HMRC have established various task forces to combat fraud in specific areas of industry. However, it seems that even in today’s society of cashless purchases and mobile payment apps, HMRC consider consumers to be still in the dark ages and spend cash in restaurants and takeaways.
Given that the most recent consumer trend report according to UK Finance shows that as few as 1 in 10 customers pay in cash at café’s, HMRC have still been known to issue statements of assessment based upon their theory of 75% cash sales.

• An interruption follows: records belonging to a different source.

Calculated properties

Task: estimate the r2SCAN result for nitrogen incorporated in place of oxygen in an amorphous InGaZnO4 network quenched at 270 kelvin per picosecond (at an O site originally bonded to Zn at 1.93 Å, In at 2.06 Å, In at 2.13 Å, Fermi level at the conduction band minimum, against ½N2 and ½O2) (remark: a learned potential made the glass; not checked against measurements, and a related check on crystals missed; one site in one model; includes a lasting rearrangement of the glass).
Answer: formation energy (charge +1) 5.40 eV

Task: estimate the r²SCAN+rVV10 result for iPrOH adsorbed on α-cristobalite SiO2(101) with 4.9 single silanols per nm² (coverage 0.61 per nm², intact).
Answer: net Bader charge on the adsorbate 0.05 e and vacuum level shift on adsorption -0.42 eV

DFT results

Task: estimate the r²SCAN result for Ga2Ba3O6 in I4/mmm.
Answer: crystallographic density Dx 6.33 g/cm³, energy above the lowest-energy combination of other phases 80 meV per atom and crystal binding energy relative to isolated atoms 5.16 eV/atom

Task: estimate the r²SCAN result for Pt2Si3 in P63/mmc.
Answer: crystallographic density Dx 9.91 g/cm³, energy above the lowest-energy combination of other phases 17 meV per atom, crystal binding energy relative to isolated atoms 5.61 eV/atom and density of states at the Fermi energy 0.24 per eV per atom

Q: What does r2SCAN+rVV10 give for Pd2Ca3 in I4/mmm?
A: The crystallographic density Dx is 4.38 g/cm³, the energy above the lowest-energy combination of other phases is 63 meV per atom, the crystal binding energy relative to isolated atoms is 3.64 eV/atom and the density of states at the Fermi energy is 0.39 per eV per atom.

Task: estimate the r²SCAN result for NbTi2C3 in Immm.
Answer: crystallographic density Dx 5.91 g/cm³, energy above the lowest-energy combination of other phases -4 meV per atom, crystal binding energy relative to isolated atoms 7.34 eV/atom and density of states at the Fermi energy 0.27 per eV per atom

Experiment gives MnB4 (monoclinic) a density of 4.45 g/cm³ (theoretical density from lattice).
Task: estimate the r²SCAN result for MnB4 in Pnnm.
Answer: crystallographic density Dx 4.52 g/cm³, energy above the lowest-energy combination of other phases -31 meV per atom, crystal binding energy relative to isolated atoms 5.81 eV/atom and density of states at the Fermi energy 0.05 per eV per atom

Task: estimate the GGA-PBEsol result for η-Zn3Zr3O.
Answer: crystallographic density Dx 7.50 g/cm³, energy above the lowest-energy combination of other phases -18 meV per atom and density of states at the Fermi energy 0.74 per eV per atom

Task: estimate the r²SCAN result for Fe21W2B6 in Fm-3m.
Answer: crystallographic density Dx 8.81 g/cm³, energy above the lowest-energy combination of other phases 53 meV per atom, crystal binding energy relative to isolated atoms 5.32 eV/atom and density of states at the Fermi energy 0.43 per eV per atom

Q: What does r²SCAN give for ordered MgSe0.2S0.8 in R-3m?
A: The crystallographic density Dx is 3.01 g/cm³, the energy above the lowest-energy combination of other phases is 11 meV per atom and the crystal binding energy relative to isolated atoms is 3.92 eV/atom.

{"formula": "InGaZnO4 (amorphous, quench rate = 3 K/ps)", "case": "O atom (bonded to 1 In and 2 Ga; 2.30 Å from the defect) at interstitial H (charge -1; as H on metal; nearest metals Ga at 1.7 Å, Zn at 1.9 Å, Ga at 2.4 Å, Ga at 2.6 Å and Ga at 3.2 Å)", "xc": "HSE06 on r²SCAN geometries", "remark": "such values missed their lab check; a learned potential made the glass; usually not the lowest form at this charge", "electric quadrupole coupling constant C_Q of the O-17 nucleus [MHz]": 4.63}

I have had to question on many occasions the lack of economic tests performed by visiting officers when arising at their unsubstantiated conclusions that the VAT registered tax payer is “guilty” of under declaring their cash sales. I have carried out many visits at client’s premises to prove their theories wrong, and as any owner of a business within the catering industry knows that consumer spending is not linear! Indeed, it fluctuates according to external factors, regional tastes, tourist and events being held in the area which directly impact upon sales, competitors, pricing, weather……and so on.
So it’s important that if you receive a visit from HMRC, you ask the inspector to document all of the aspects that are currently affecting your business before they make an incorrect judgement on how your business should be performing. As a business owner you are best placed to know whether your sales figures are correct and whether you should be concerned about the lack of cash sales in your business.